From: Jan Kara <jack@suse.cz>
Subject: Re: [PATCH] jbd_commit_transaction() races with
	journal_try_to_drop_buffers() causing DIO failures
Date: Tue, 13 May 2008 16:20:34 +0200
Message-ID: <20080513142034.GB20806@duck.suse.cz>
References: <20080428122626.GC17054@duck.suse.cz> <1209402694.23575.5.camel@badari-desktop> <20080428180932.GI17054@duck.suse.cz> <1209409764.11872.6.camel@localhost.localdomain> <20080429124321.GD1987@duck.suse.cz> <1209654981.27240.19.camel@badari-desktop> <20080505170636.GK25722@duck.suse.cz> <1210372072.3639.52.camel@localhost.localdomain> <20080512155419.GD15856@duck.suse.cz> <1210620206.3661.21.camel@localhost.localdomain>
Mime-Version: 1.0
Content-Type: text/plain; charset=us-ascii
Cc: Badari Pulavarty <pbadari@us.ibm.com>, akpm@linux-foundation.org,
	linux-ext4@vger.kernel.org, linux-kernel@vger.kernel.org
To: Mingming Cao <cmm@us.ibm.com>
Return-path: <linux-kernel-owner+glk-linux-kernel-3=40m.gmane.org-S1760404AbYEMOUw@vger.kernel.org>
Content-Disposition: inline
In-Reply-To: <1210620206.3661.21.camel@localhost.localdomain>
Sender: linux-kernel-owner@vger.kernel.org
List-Id: linux-ext4.vger.kernel.org

On Mon 12-05-08 12:23:26, Mingming Cao wrote:
> On Mon, 2008-05-12 at 17:54 +0200, Jan Kara wrote:
> > On Fri 09-05-08 15:27:52, Mingming Cao wrote:
> > > > > I was able to reproduce the customer problem involving DIO
> > > > > (invalidate_inode_pages2) problem by writing simple testcase
> > > > > to keep writing to a file using buffered writes and DIO writes
> > > > > forever in a loop.

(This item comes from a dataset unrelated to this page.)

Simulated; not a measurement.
{"film": "amorphous In–Ga oxide (In:Ga = 1:5)", "defect": "one N in place of an O", "series": "N atoms in place of O in amorphous In–Ga oxide (In:Ga = 1:5), from site to site", "method": "Plane-wave PAW DFT in our DFT code, at the one k-point (¼, ¼, ¼) and at the film's own fixed lattice. r²SCAN found the structures, with the middle of a smooth cutoff at 330 eV in the searches and then at 540 eV. HSE06, DD-PBE0 and HISS are single points at those structures, at 510 eV. DD-PBE0 has 1/ε∞ = 0.298 of exact exchange, by the film's calculated ε∞, and HISS is a double range-separated hybrid. An even number of electrons was relaxed without spin, and then tested for a lower magnetic state in r²SCAN, but not in the hybrids. \"HSE06, relaxed\" is no single point, but has each structure converged again in HSE06. At each charge DFT relaxed starting structures about the site. Where a first round of those gave a form of the wanted sort, with an even number of electrons, a learned potential proposed more. The lowest form of that sort was taken, which needn't be the lowest in the cell. Where hops were searched, it then settled, step by step, into any lower minimum that it reaches, with its charge kept, over less than 0.2 eV or before any hop. The film wasn't annealed about it. At −1 it's the ion N³⁻ at the chosen O's site, or within 2.5 Å of it. At 0 that N has one hole, and at +1 it's bonded to a neighbouring O, wherever the two then lie. A lone N with two holes, or one that is bonded to several O, wasn't searched. A single hole counts as trapped if two atoms have at least 0.45 of its spin in r²SCAN, by Hirshfeld's moments. r²SCAN tends to spread a hole, and to distort the film too little about it. It may find none where a hybrid would, and the hybrids' single points may bind one too weakly. That, or a missed form, would make the correlation energy U too low. A formation energy has the Fermi level at the same method's conduction edge, counts N from ½N₂ and O from ½O₂ at rest, and has Kumagai and Oba's correction for a charge's images. A level (q/q′) is the Fermi level at which those charges' lowest forms tie. Unless they say otherwise, levels are counted from the same method's conduction edge in the perfect cell, with its atoms at rest, so a positive one is in the band. The valence edge is that cell's highest filled level, and a level under it means that the holes would rather be in the band. Two charges' forms may lie at different places, and what is calculated from both then includes the energy of that move. The edges are from a 2×2×2 mesh through Γ. Electrons that spread over more than a quarter of the atoms are the band's, and give no value. Atoms' charges and spins, lengths and harmonic wavenumbers are r²SCAN's, the last with all but the defect's own atoms held. A free energy adds the ideal gases, those atoms' modes and an O₂'s spin states, less the chosen O's three modes for each O of the film that those atoms include or replace, and no other change in the film's vibrations or edges. To see whether the glass itself had relaxed, each of r²SCAN's forms was undone and relaxed, which can miss a gain. A form one hop away wasn't, and may include one. It's the end of a hop that was recorded, and others may end lower. In, Ga and Zn count as bonded to O, F or N within 2.65, 2.35 and 2.5 Å, and to Cl within 0.35 more. Two anions are bonded within 2.1 Å, or 2.3 with Cl. A metal's count of O leaves out an added O₂. Its bond to O is broken or made if it passes that length by 0.15 Å on both sides. Coordinates are in Å from the middle of the defect's anions, or from the O that has most of a lone hole, as are a form's distances to the chosen site and to other forms. The film's change leaves out any atom that is added or taken out, with its bonds.", "film's_making": "The film is modelled by 8 cubic, periodic and stoichiometric cells of 180 atoms, with no surface and no hydrogen of their own. A learned potential cooled each from a melt, at 10 K/ps from 1,900 to 700 K, at no pressure. r²SCAN relaxed the cells to zero pressure, though a cube keeps a shear stress of about 1 GPa, and aged them: it put a vacancy (neutral, and +2) or a proton at each O, or a hydride beside each metal atom, relaxed, undid that and relaxed again, and kept any form that was over 0.04 eV lower with no O–O or metal–metal bond. A wider search can still find lower ones. A sputtered or ALD film isn't made so, and its structure may differ.", "known_errors": "At 30 sites of ten such defects in three compositions, r²SCAN's search was repeated with up to twice the starts and other random shakes. Of their 55 forms, 51 kept their energy within 0.05 eV. The other four differed by 0.3 to 0.5 eV (20 to 35% of r²SCAN's mean gap), two each way, so a search can miss a lower form. In cells four times as large, relaxed again in r²SCAN at the lower cutoff and with no new search, 55 formation energies moved by 0.13 eV, and 39 levels by 0.12 (root mean squares; both about 9% of that gap). Those of charged added O, of two holes and of two trapped electrons moved by up to 0.5. At the same structures, 16 r²SCAN levels differed in VASP by 0.04 eV, and 47 formation energies by 0.08 (root mean squares; 3 and 6% of that gap). From each method's conduction edge, 27 two-electron levels of added O, and of N, F or Cl in an O's place, lay on average 0.60 eV higher in r²SCAN than in the RPA with G₀W₀'s edge, and 0.42 higher in HSE06 (20 and 14% of G₀W₀'s gap). DD-PBE0's and HISS's differed from the RPA's by 2 and 4% of it (root mean squares).", "lab_check": "No energy or level of this defect in an amorphous film was compared with a measurement, so those and their trends with composition are unchecked. In crystals, the enthalpies of making Zn₃N₂, GaN and InN from their metals' oxides and N₂, with O₂ given off, were compared with measured ones, at 298 K and with r²SCAN's harmonic modes. HSE06's were 8% too low (0.39 eV for each N; a root mean square), which misses our bar of 0.2 eV, DD-PBE0's 8%, r²SCAN's 6% and HISS's 3%. HSE06's changes between metals were off by 22% of the measured changes, within our bar of 50%. In crystalline ZnO and β-Ga₂O₃, the (0/−1) level's depth under the conduction edge was compared with measured optical thresholds. HSE06's was 45 and 14% too shallow (0.7 eV; a root mean square), which misses our bar of 0.3 eV, and its change between them was about 70% too large, which misses our bar of 50%. r²SCAN's was 72 and 28% too shallow, and DD-PBE0's and HISS's 27 to 30% in ZnO, but within 3% in Ga₂O₃. A threshold can overstate a level's depth, and Ga₂O₃'s was put down to this charge and site only by comparison with DFT. In ZnO, HSE06 puts most of the neutral form's hole on N, as is observed. HSE06's gap of amorphous InGaZnO₄ is 21% under measured ones, and DD-PBE0's and HISS's are 8 to 9% over.", "cell": {"atoms": "In12 Ga60 O108", "side_Å": 12.98, "film's_density_g/cm³": 5.5}, "site": "cell 8, site 99 (InGa2), an O that was chosen at random, apart from its cell's others", "that_O_in_the_perfect_film": {"its_metals_(and_how_many_O_each_has)": "Ga at 1.87 Å (4 O), Ga at 1.89 Å (5 O), In at 2.13 Å (5 O)", "Bader_charge_e": -1.31, "electron's_potential_energy_over_the_mean_at_O_eV": 0.09, "atoms_within_3.5_Å_of_it_xyz": "O 0.00 0.00 0.00; Ga -0.55 -0.44 1.73; Ga 0.70 -0.53 -1.67; In -1.09 1.75 -0.53; O 0.08 1.31 -2.31; O -2.26 -1.54 0.46; O -1.31 1.23 2.12; O 1.43 -2.22 -1.11; O 1.05 -0.38 2.69; O -0.74 -1.38 -2.52; Ga -1.89 -2.13 -1.26; O -0.09 3.20 0.79; O -2.96 0.85 -1.19; Ga 2.38 -2.26 0.43; O 2.51 0.09 -2.15; O 3.38 -0.72 0.47"}, "cell's_gap_eV": {"r²SCAN": 1.92, "HSE06": 3.04, "DD-PBE0": 4.22, "HISS": 4.04, "HSE06, relaxed": 3.08}, "calculated_static_permittivity_in_the_correction": 11.8, "charges": [{"charge": "+1", "starting_structures": "33", "it_is": "N bonded to an O", "bonds": ["O–N at 1.501 Å"], "its_anions": [{"atom": "O", "its_metals_(and_how_many_O_each_has)": "Ga at 1.92 Å (4 O), Ga at 1.98 Å (5 O)", "Bader_charge_e": -0.91}, {"atom": "N", "its_metals_(and_how_many_O_each_has)": "Ga at 1.90 Å (3 O), Ga at 2.06 Å (4 O), In at 2.20 Å (4 O)", "Bader_charge_e": -0.89}], "from_the_chosen_site_Å": 1.5, "film's_change": {"furthest_move": "O by 0.71 Å", "move_over_0.5_Å": "1 O", "bonds_broken": "1 Ga–O"}, "atoms_within_3.5_Å_xyz": "O -0.59 -0.46 -0.03; N 0.59 0.46 0.03; Ga 0.84 0.35 1.92; Ga -0.62 -1.56 -1.61; Ga 1.86 0.17 -1.57; Ga -2.40 0.29 -0.31; In 0.02 2.49 -0.60; O 0.59 -0.66 -2.65; O -1.85 1.71 -1.33; O -0.36 -0.80 2.75; O -2.38 -1.12 -1.74; O 2.63 -1.52 -1.00; O 0.13 1.90 2.58; O -2.53 1.41 1.41; O 0.21 -3.07 -1.11; O 1.32 2.04 -2.21", "its_own_atoms'_wavenumbers_cm⁻¹": [841, 690, 559, 481, 404, 306], "formation_energy_eV": {"r²SCAN": 5.47, "HSE06": 5.56, "DD-PBE0": 6.07, "HISS": 6.11, "HSE06, relaxed": 5.59}, "of_which_the_images'_correction_in_r²SCAN_eV": 0.09, "to_add_for_a_free_energy_eV": {"against": "1 bar of N₂ and 0.2 bar of O₂", "100 °C": -0.04, "250 °C": -0.05, "400 °C": -0.06}}, {"charge": "0", "starting_structures": "8, of which 1 shared their charge with a band, or had no bond to hold it", "its_anions": [{"atom": "N", "its_metals_(and_how_many_O_each_has)": "Ga at 1.93 Å (3 O), Ga at 1.97 Å (4 O), In at 2.17 Å (4 O)", "Bader_charge_e": -1.14, "spin": 0.8}], "atoms_with_at_least_0.1_of_the_hole's_spin": [{"atom": "N", "its_metals_(and_how_many_O_each_has)": "Ga at 1.93 Å (3 O), Ga at 1.97 Å (4 O), In at 2.17 Å (4 O)", "Bader_charge_e": -1.14, "spin": 0.8, "is_the_defect's_own_atom": true}], "from_the_chosen_site_Å": 0.17, "film's_change": {"furthest_move": "O by 0.93 Å", "move_over_0.5_Å": "3 O and 1 Ga", "bonds_broken": "4 Ga–O", "bonds_made": "1 In–O and 2 Ga–O"}, "atoms_within_3.5_Å_xyz": "N 0.00 0.00 0.00; Ga 0.84 -0.91 -1.47; Ga -0.63 -0.51 1.79; In -1.06 1.78 -0.66; O -2.13 -1.36 0.54; O -0.69 -1.37 -2.41; O -1.28 1.11 2.43; O 0.95 -0.50 2.82; Ga -1.84 -2.12 -1.14; O 2.26 0.05 -2.13; O 1.46 -2.60 -1.03; O -0.07 3.03 0.92; O 3.07 -0.80 0.50; O -0.20 1.95 -2.63; O -2.98 0.87 -1.12; Ga 2.37 -2.48 0.53; Ga 3.37 0.82 -0.45", "formation_energy_eV": {"r²SCAN": 4.46, "HSE06": 4.57, "DD-PBE0": 4.59, "HISS": 4.65, "HSE06, relaxed": 4.57}}, {"charge": "−1", "starting_structures": "33", "it_is": "a nitride ion", "its_anions": [{"atom": "N", "its_metals_(and_how_many_O_each_has)": "Ga at 1.91 Å (3 O), Ga at 1.92 Å (3 O), Ga at 2.10 Å (4 O), In at 2.19 Å (4 O)", "Bader_charge_e": -1.59}], "from_the_chosen_site_Å": 0.58, "film's_change": {"furthest_move": "O by 0.91 Å", "move_over_0.5_Å": "3 O and 1 Ga", "bonds_broken": "4 Ga–O", "bonds_made": "1 In–O and 2 Ga–O"}, "atoms_within_3.5_Å_xyz": "N 0.00 0.00 0.00; Ga -0.10 -0.12 1.90; Ga 1.22 -0.55 -1.38; Ga -1.25 -1.48 -0.82; In -0.71 2.01 -0.47; O -0.24 -1.02 -2.43; O -2.23 -1.39 0.82; O -0.86 1.50 2.42; O -2.69 1.24 -0.94; O 1.92 -2.23 -1.02; O 1.48 -0.06 2.88; O 2.61 0.47 -1.98; O -0.64 -3.22 -0.63; O 0.17 2.34 -2.46; Ga -3.40 -0.19 0.06; O -1.21 -1.12 3.07", "its_own_atoms'_wavenumbers_cm⁻¹": [744, 518, 430], "highest_filled_Kohn–Sham_level,_where_it's_over_the_valence_edge_and_lies_at_the_defect,_from_the_conduction_edge_eV": {"HSE06": -2.66, "DD-PBE0": -3.81, "HISS": -3.53, "HSE06, relaxed": -2.7}, "formation_energy_eV": {"r²SCAN": 3.53, "HSE06": 3.32, "DD-PBE0": 2.87, "HISS": 3.09, "HSE06, relaxed": 3.3}, "of_which_the_images'_correction_in_r²SCAN_eV": 0.16, "to_add_for_a_free_energy_eV": {"against": "1 bar of N₂ and 0.2 bar of O₂", "100 °C": -0.05, "250 °C": -0.06, "400 °C": -0.08}}], "between_the_charges'_forms_in_r²SCAN_Å": {"+1 and 0": 1.5, "+1 and −1": 1.0, "0 and −1": 0.5}, "levels_from_the_conduction_edge_eV": {"(+1/−1)": {"r²SCAN": -0.97, "HSE06": -1.12, "DD-PBE0": -1.6, "HISS": -1.51, "HSE06, relaxed": -1.15}, "(+1/0)": {"r²SCAN": -1.01, "HSE06": -0.99, "DD-PBE0": -1.48, "HISS": -1.45, "HSE06, relaxed": -1.02}, "(0/−1)": {"r²SCAN": -0.93, "HSE06": -1.25, "DD-PBE0": -1.72, "HISS": -1.56, "HSE06, relaxed": -1.28}}, "those_levels_over_the_valence_edge_eV": {"(+1/−1)": {"r²SCAN": 0.95, "HSE06": 1.92, "DD-PBE0": 2.62, "HISS": 2.54, "HSE06, relaxed": 1.93}, "(+1/0)": {"r²SCAN": 0.91, "HSE06": 2.05, "DD-PBE0": 2.74, "HISS": 2.59, "HSE06, relaxed": 2.06}, "(0/−1)": {"r²SCAN": 0.99, "HSE06": 1.79, "DD-PBE0": 2.5, "HISS": 2.48, "HSE06, relaxed": 1.8}}, "correlation_energy_U,_the_second_electron's_level_less_the_first's_eV": {"r²SCAN": 0.08, "HSE06": -0.26, "DD-PBE0": -0.24, "HISS": -0.1, "HSE06, relaxed": -0.26}, "stablest_of_these_charges_at_the_conduction_edge,_before_any_hop": {"r²SCAN": "−1", "HSE06": "−1", "DD-PBE0": "−1", "HISS": "−1", "HSE06, relaxed": "−1"}, "those_methods_agree_on_it": true, "formation_energy_of_this_site's_bare_vacancy,_before_any_settling_elsewhere,_by_charge_eV": {"0": {"r²SCAN": 4.23, "HSE06": 4.09, "DD-PBE0": 4.2, "HISS": 4.55, "HSE06, relaxed": 4.1}}, "energy_of_filling_it_from_½N₂,_with_electrons_at_the_conduction_edge_eV": {"from charge 0 to −1": {"r²SCAN": -0.69, "HSE06": -0.77, "DD-PBE0": -1.34, "HISS": -1.45, "HSE06, relaxed": -0.8}}, "note_on_the_runs": "A run of rough relaxations has up to four, with the time of all and the steps of the longest.", "run_times": ["rough r²SCAN relaxations of a search, in our DFT code, 42 runs (180 atoms): 99 to 3,379 s each on 4 vCPUs (AMD EPYC, AMD EPYC 9755, Intel Xeon).", "relaxations with a learned potential, and not DFT, 2 runs (180 atoms): 5 to 7 s each on one shared H100.", "r²SCAN relaxation and single point, in our DFT code, 5 runs (180 atoms): 201 to 702 s each on 8 vCPUs (AMD EPYC, Intel Xeon).", "single points in HSE06, DD-PBE0, HISS, with the search for lower states, in our DFT code, 4 runs (180 atoms): 40 to 85 s each on one H100.", "HSE06 relaxation and single point, in our DFT code, 4 runs (180 atoms): 22 to 40 s each on one H100.", "r²SCAN force constants by finite differences, in our DFT code, 3 runs (180 atoms): 225 to 419 s each on 8 vCPUs (AMD EPYC).", "the molecule N₂ in each method, with its modes, in our DFT code (2 atoms): 297 s on 8 vCPUs (AMD EPYC).", "the molecule O₂ in each method, in our DFT code (2 atoms): 52 s on one H200.", "rough r²SCAN relaxations of a search, in our DFT code (180 atoms): 34 s on 8 vCPUs (AMD EPYC).", "single points in r²SCAN, HSE06, DD-PBE0, HISS, with the search for lower states, in our DFT code (180 atoms): 133 s on one H100.", "single points in HSE06, with the search for lower states, in our DFT code (180 atoms): 40 s on one H100."]}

I see DIO writes fail with -EIO.
> > > > > 
> > > > > After a long debug, found 2 cases how this could happen.
> > > > > These are race conditions with journal_try_to_free_buffers()
> > > > > and journal_commit_transaction().
> > > > > 
> > > > > 1) journal_submit_data_buffers() tries to get bh_state lock. If
> > > > > try lock fails, it drops the j_list_lock and sleeps for
> > > > > bh_state lock, while holding a reference on the buffer.
> > > > > In the meanwhile, journal_try_to_free_buffers() can clean up the
> > > > > journal head could call try_to_free_buffers(). try_to_free_buffers()
> > > > > would fail due to the reference held by journal_submit_data_buffers()
> > > > > - which in turn causes failues for DIO (invalidate_inode_pages2()).
> > > > > 
> > > > > 2) When the buffer is on t_locked_list waiting for IO to finish,
> > > > > we hold a reference and give up the cpu, if we can't get
> > > > > bh_state lock. This causes try_to_free_buffers() to fail.
> > > > > 
> > > > > Fix is to drop the reference on the buffer if we can't get
> > > > > bh_state lock, give up the cpu and re-try the whole operation -
> > > > > instead of waiting for the vh_state lock.
> > > > > 
> > > > > Does this look like a resonable fix ?
> > > >   As Mingming pointed out there are few other places where we could hold
> > > > the bh reference. Note also that we accumulate references to buffers in the
> > > > wbuf[] list and we need that for submit_bh() which consumes one bh
> > > > reference. Generally, it seems to me as a too fragile and impractical
> > > > rule "nobody can hold bh reference when not holding page lock" which is
> > > > basically what it comes down to if you really want to be sure that
> > > > journal_try_to_free_buffers() succeeds. And also note that in principle
> > > > there are other places which hold references to buffers without holding the
> > > > page lock - for example writepage() in ordered mode (although this one is
> > > > in practice hardly triggerable). So how we could fix at least the races
> > > > with commit code is to implement launder_page() callback for ext3/4 which
> > > > would wait for the previous transaction commit in case the page has buffers
> > > > that are part of that commit (I don't want this logic in
> > > > journal_try_to_free_buffers() as that is called also on memory-reclaim
> > > > path, but journal_launder_page() is fine with me). 
> > > 
> > > I am not sure how we are going to gurantee that by the time
> > > journal_try_to_free_buffers() get called, the page has buffers are not
> > > as part of the current transaction commit(which could be different than
> > > the one we waited in ext3_launder_page())?  
> >   Hmm, you are right. It is not enough to just wait in ext3_launder_page()
> > because we don't have a transaction for direct_IO started yet. But if we
> > actually released buffers from the page there, it should be fine.
> > 
> 
> Do you mean calling journal_try_to_free_buffers() inside
> ext3_launder_page()? I think we still need some lock to serialize
> launder_page() with kjournald commit code(not sure if is that Okay?),
> otherwise there is always a window that by the time
> try_to_free_buffers() get called, the current transaction has be
> changed...
  Once we succeed with removing journal heads from data buffers in
journal_try_to_free_buffers(), they can be added only if someone dirties
the page via mmap and writepage is called (which I'd currently neglect as
too rare and not common usage). So after that moment, once commit code
drops references to buffer heads, we can happily remove those buffers. 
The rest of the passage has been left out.